Still, even aside from the appeal (charm) of An Attempt as Perecian micro-autobiography, there are a number of other critical avenues of entry into the book. The most apparent of these is probably the tension between the impossibility of the archive and the passion to document- to render the ordinary as requiring preservation and at the same time necessarily only preserving a fraction of it. One could quite profitably consider the book in light of the impulse to collection, obsessive documentation, the fetishization of the banal. Marcel Duchamp was a member of the Oulipo. An Attempt could well be understood as a sort of literary ready-made.

Another angle: An Attempt as plotless noir. Perec’s practice is surveillance and his text reveals him as a detective of the everyday. We see him slugging coffee, smoking cigarettes, noting every change, every deviance from the absolute stillness. The book is run through with a strong and growing paranoiac streak and a creeping sense of an impossible search. At one moment, Perec writes of his “Unsatisfied curiosity (what [he] came here to find, the memory floating in this cafe.)” (33) His clipped prose of discomfort and undefinable mission seems almost to anticipate the aimless and dreading detectives that will come to populate later postmodern American fictions like Paul Auster’s New York Trilogy or many of Brian Evenson’s stories.
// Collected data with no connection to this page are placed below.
N -12.677 1.448 1.031
Hf -8.907 -2.774 1.118
Hf -8.886 2.419 1.099
Zr -11.031 -0.199 1.458
Zr -6.006 -0.167 1.545
Zr -0.944 -0.232 1.488
O -2.603 0.954 1.806
O -7.717 0.937 1.854
O -7.701 -4.143 2.028
O -9.579 -1.33 2.518
O -4.431 -1.322 2.509
O -9.54 3.897 2.544
O -10.124 -3.831 2.73
O -10.076 1.381 2.708
O -4.918 1.38 2.755
O -6.779 -0.954 3.543
Zr -8.463 0.294 3.736
Zr -3.334 0.274 3.719
Hf -5.47 -2.377 4.093
Hf -5.558 2.852 4.151
O -7.264 1.773 4.462
O -9.18 -1.202 5.111
O -4.139 -1.225 5.169
O -9.144 3.939 5.159
O -4.442 1.346 5.364
O -6.31 -2.324 6.328
Hf -8.03 2.451 6.329
Zr -5.089 -0.072 6.83
O -6.904 0.817 6.959

A periodic cell (Hf12NO47Zr12, charge +2, atomic moments summing to 0.7 μB), relaxed in r2SCAN:
72
Lattice="-6.0065 5.1987 -5.2178 -6.0416 -5.2094 -5.2139 -3.3502 0.0228 10.493" pbc="T T T"
O -8.578 -0.818 -7.123
Zr -10.324 0.119 -6.602
Hf -7.415 -2.393 -6.34
Hf -7.385 2.758 -6.301
O -9.112 1.707 -6.076
O -10.937 -1.303 -5.265
O -6.26 -3.915 -5.145
O -6.266 1.257 -5.113
O -11.401 1.249 -5.036
O -8.14 -1.704 -4.464
O -8.111 3.447 -4.417
Hf -9.826 -2.835 -4.091
Hf -4.851 -2.67 -4.098
Hf -9.832 2.385 -4.11
Zr -6.963 -0.19 -3.69
Zr -12.066 -0.236 -3.599
O -8.665 0.88 -3.402
O -10.487 -1.372 -2.677
O -5.382 -1.316 -2.68
O -5.268 3.866 -2.714
O -5.677 -3.858 -2.49
O -5.83 1.367 -2.479
O -10.946 1.353 -2.422
O -7.68 -0.941 -1.803
O -2.513 -0.888 -1.781
O -7.599 4.296 -1.811
O -12.834 -0.97 -1.749
Zr -14.599 0.111 -1.481
Zr -9.351 0.199 -1.483
Zr -4.244 0.217 -1.485
Hf -6.463 2.791 -1.052
Hf -6.472 -2.391 -1.031
O -3.069 1.759 -0.808
O -8.116 -3.556 -0.698
O -8.138 1.704 -0.749
O -13.045 1.356 -0.378
O -10.002 -1.316 -0.077
O -4.903 -1.297 -0.078
O -10.416 1.256 0.159
O -5.356 1.268 0.165
O -7.238 -1.713 0.81
O -7.239 3.523 0.818
O -12.313 -1.802 0.875
N -12.904 0.864 0.917
Hf -8.922 -2.852 1.148
Hf -8.887 2.371 1.143
Zr -11.042 -0.296 1.486
Zr -0.885 -0.25 1.513
Zr -6.021 -0.245 1.565
O -2.557 0.922 1.843
O -7.721 0.884 1.88
O -7.697 -4.204 2.045
O -4.425 -1.364 2.544
O -9.556 -1.404 2.559
O -9.563 3.843 2.556
O -10.117 -3.884 2.771
O -10.08 1.329 2.755
O -4.9 1.322 2.774
O -6.794 -1.019 3.472
Zr -3.309 0.215 3.742
Zr -8.473 0.218 3.754
Hf -5.479 -2.372 4.196
Hf -5.566 2.775 4.182
O -7.263 1.678 4.492
O -9.161 -1.278 5.155
O -4.011 -1.299 5.153
O -9.139 3.896 5.181
O -4.438 1.254 5.378
O -6.367 -1.782 6.092
Hf -8.027 2.383 6.369
Zr -5.176 -0.216 6.787
O -6.893 0.85 7.074

A periodic cell (Hf12NO47Zr12, charge +4, atomic moments summing to 0.8 μB), relaxed in r2SCAN:
72
Lattice="-6.0065 5.1987 -5.2178 -6.0416 -5.2094 -5.2139 -3.3502 0.0228 10.493" pbc="T T T"
O -8.588 -0.807 -7.14
Zr -10.38 -0.03 -6.642
O -9.098 1.809 -6.441
Hf -7.421 -2.439 -6.337
O -10.998 -1.364 -5.281
O -6.309 -3.879 -5.138
O -11.271 1.252 -5.099
O -6.206 1.286 -5.103
O -8.118 3.481 -4.584
O -8.214 -1.682 -4.529
Hf -9.843 -2.861 -4.098
Hf -9.869 2.465 -4.065
Zr -7.013 -0.218 -3.735
Zr -12.064 -0.234 -3.643
O -8.667 0.946 -3.487
O -10.489 -1.363 -2.712
O -5.452 -1.286 -2.739
O -5.287 3.836 -2.706
O -5.585 -3.925 -2.592
O -5.846 1.361 -2.49
O -10.951 1.357 -2.442
N -3.339 -2.564 -2.28
O -2.753 -1.347 -1.975
O -7.733 -0.965 -1.874
O -7.65 4.242 -1.897
O -12.827 -0.966 -1.807
Zr -9.388 0.201 -1.517
Zr -4.378 0.265 -1.503
Zr -14.456 0.264 -1.426
Hf -6.482 -2.395 -1.1
Hf -6.548 2.773 -1.06
O -3.035 1.629 -0.779
O -8.066 -3.611 -0.721
O -8.189 1.67 -0.741
O -9.992 -1.316 -0.102
O -4.893 -1.304 -0.136
O -5.392 1.266 0.127
O -10.49 1.257 0.203
O -7.238 -1.692 0.711
O -12.347 -1.639 0.829
O -7.297 3.557 0.774
Hf -8.875 -2.855 1.099
Hf -8.917 2.39 1.135
Zr -10.961 -0.306 1.514
Zr -6.047 -0.235 1.524
Zr -0.897 -0.223 1.487
O -2.543 0.939 1.85
O -7.707 0.923 1.881
O -7.662 -4.185 1.993
O -9.561 -1.4 2.516
O -4.444 -1.343 2.512
O -9.621 3.875 2.586
O -10.085 -3.892 2.77
O -10.016 1.323 2.788
O -4.904 1.331 2.752
O -6.823 -1.043 3.35
Zr -3.325 0.205 3.711
Zr -8.396 0.2 3.75
Hf -5.552 2.817 4.14
Hf -5.583 -2.412 4.204
Hf -10.416 2.794 4.244
O -7.204 1.664 4.54
O -7.149 -3.686 4.814
O -9.195 -1.277 5.13
O -4.027 -1.308 5.132
O -9.037 3.956 5.192
O -4.415 1.277 5.35
O -6.436 -1.54 5.931
Hf -8.144 -2.622 6.304
Hf -7.943 2.381 6.392
Zr -5.096 -0.169 6.694
O -6.793 0.92 7.18

A periodic cell (Hf24NO95Zr24, charge -1), relaxed in r2SCAN:
144
Lattice="4.2063 -10.4216 -5.2528 -4.2767 -10.3946 5.2606 -6.9153 -0.0147 -10.4522" pbc="T T T"
Zr -3.586 -10.643 -14.172
O -2.591 -9.066 -12.958
O -4.334 -11.305 -12.255
O -4.311 -6.098 -12.26
Zr -0.888 -10.176 -12.052
Hf -3.14 -7.613 -11.552
Hf -3.149 -12.808 -11.549
O -4.877 -13.884 -11.26
O -4.874 -8.675 -11.263
O -6.764 -16.874 -10.576
O -6.721 -11.694 -10.563
O -1.59 -11.715 -10.579
O -6.703 -6.494 -10.563
O -6.676 -1.29 -10.562
O -2.049 -9.131 -10.353
O -3.929 -17.336 -9.678
O -3.914 -12.155 -9.65
O -3.893 -6.958 -9.647
Hf -5.631 -18.468 -9.35
Hf -5.626 -13.233 -9.361
Hf -5.611 -8.035 -9.362
Hf -0.475 -8.039 -9.384
Hf -5.588 -2.829 -9.363
Zr -2.701 -10.642 -8.959
Zr -2.731 -15.851 -8.947
Zr -7.853 -15.848 -8.921
Zr -7.843 -10.636 -8.919
Zr -7.826 -5.433 -8.923
Zr -2.693 -5.442 -8.944
O -4.456 -14.74 -8.651
O -4.441 -9.547 -8.661
O 0.697 -9.547 -8.67
O -4.431 -4.356 -8.665
O -6.261 -11.772 -7.952
O -1.12 -11.771 -7.967
O -1.106 -6.573 -7.966
O -6.274 -16.977 -7.936
O -6.243 -6.573 -7.947
O -6.246 -1.391 -7.944
O -6.764 -14.264 -7.707
O -1.629 -14.259 -7.733
O -6.748 -9.061 -7.716
O -1.61 -9.063 -7.732
O -6.73 -3.865 -7.711
O -3.447 -16.499 -7.022
O -8.557 -11.274 -6.985
O -3.427 -11.289 -7.027
O 1.708 -11.291 -7.036
O -8.542 -6.067 -7.01
O -3.411 -6.091 -7.022
Zr -0.025 -10.194 -6.756
Zr -5.179 -15.399 -6.735
Zr -5.163 -10.194 -6.733
Zr -5.142 -4.987 -6.738
Hf -2.28 -18.009 -6.314
Hf -7.394 -12.8 -6.289
Hf -2.266 -12.801 -6.318
Hf -7.381 -7.592 -6.299
Hf -2.242 -7.601 -6.317
O 1.163 -8.67 -6.051
O -9.127 -8.619 -6.063
O -3.981 -19.078 -5.988
O -9.124 -13.873 -6.017
O -3.981 -13.879 -6.026
O -3.954 -8.68 -6.03
O -3.943 -3.474 -6.03
O -5.841 -16.892 -5.318
O -0.71 -16.897 -5.35
O -5.821 -11.695 -5.341
O -0.692 -11.693 -5.348
O -5.797 -6.482 -5.331
O -0.674 -6.49 -5.348
O -6.302 -14.342 -5.096
O -1.17 -14.338 -5.117
O -6.277 -9.118 -5.11
O -1.152 -9.136 -5.116
O -6.271 -3.932 -5.099
O -1.128 -3.936 -5.115
O -3.03 -17.346 -4.407
O -8.127 -12.204 -4.385
O -3.013 -12.15 -4.416
O 2.121 -12.153 -4.436
O 2.133 -6.953 -4.433
O -2.995 -6.95 -4.416
O -2.968 -1.754 -4.406
Hf -4.745 -13.211 -4.123
Hf 0.403 -13.224 -4.149
Hf -4.721 -8.026 -4.131
Hf 0.418 -8.026 -4.147
Hf -4.704 -2.806 -4.138
Zr -1.838 -15.832 -3.706
Zr -7.007 -10.603 -3.676
Zr -1.819 -10.635 -3.707
Zr -1.804 -5.43 -3.709
O -3.568 -14.729 -3.418
O 1.562 -14.741 -3.448
N -8.705 -9.551 -3.414
O -3.543 -9.535 -3.425
O 1.572 -9.549 -3.45
O -3.535 -4.332 -3.427
O -0.254 -16.969 -2.736
O -5.339 -11.778 -2.688
O -0.235 -11.768 -2.732
O -5.349 -6.553 -2.718
O -0.221 -6.564 -2.733
O -0.757 -19.459 -2.496
O -5.877 -14.262 -2.474
O -0.739 -14.254 -2.493
O -0.726 -9.052 -2.496
O -5.836 -9.04 -2.473
O -0.705 -3.848 -2.497
O -2.558 -16.48 -1.784
O -2.532 -11.276 -1.78
O -2.522 -6.075 -1.785
O -7.653 -11.29 -1.735
Zr -4.286 -15.387 -1.5
Zr 0.845 -15.386 -1.516
Zr -4.277 -10.191 -1.506
Zr 0.863 -10.185 -1.522
Zr -4.255 -4.974 -1.507
Zr 0.879 -4.984 -1.524
Hf -1.385 -17.994 -1.077
Hf -6.492 -12.793 -1.058
Hf -1.37 -12.794 -1.077
Hf -1.357 -7.593 -1.08
Hf -1.332 -2.384 -1.077
O -3.093 -13.864 -0.789
O -3.078 -8.663 -0.795
O -3.057 -3.456 -0.798
O -4.927 -11.681 -0.076
O -0.313 -19.531 0.111
O -0.284 -14.317 0.127
O -5.394 -9.124 0.141
O -0.273 -9.126 0.121
O -0.248 -3.922 0.118
O -2.12 -12.146 0.83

Too, the book recalls a literary tradition to which Perec is temporally and geographically closer: that of the nouveau roman. It is similar to the nouveau roman in that it attempts to catalog and account for all the things in a place. Like Robbe-Grillet, Perec piles his nouns, ticks off the usually unremarked upon. An Attempt, however, is ultimately unassimilable to the category. Perec is not so dogmatically wedded to the objective, the camera’s eye perspective or, his title notwithstanding, the true exhaustion of a place’s details. In the nouveau roman, the book is a fiction and the author can fashion a precise, detail rich environment, the description of which freezes narrative time. Perec’s constraints afford him no such luxury. Time and movement sweep details in and out of his line of sight and he can only hope for incomplete imprecision. So An Attempt is not an example of the genre, but can be taken as a genial fellow-traveler.

There are other angles to take, other points to be made for a person interested in truly exhausting An Attempt. Perec, however, took on this project as a way of focusing on the infraordinary. To focus on the infraordinary is to not lose sight of the easily overlooked material conditions of the world in favor of big events, ideas, points of rupture. In this spirit, I will close with a few notes on the circumstances and physical qualities of this edition of An Attempt. Even including supplementary material such as the translator’s afterward, An Attempt is barely fifty pages long. These are not a particularly dense 50 pages either, but they are a rich and important part of Perec’s ouvre. Marc Lowenthal’s translation marks the first time this text (originally written in 1974) has been made available in English. This is to be celebrated. Fittingly, the book’s design is also worthy of celebration. The edition is stylish, classy. It is attractive and feels good to the touch. It is charming, with all of the charm-exceeding qualities that the charming, at its best, can entail.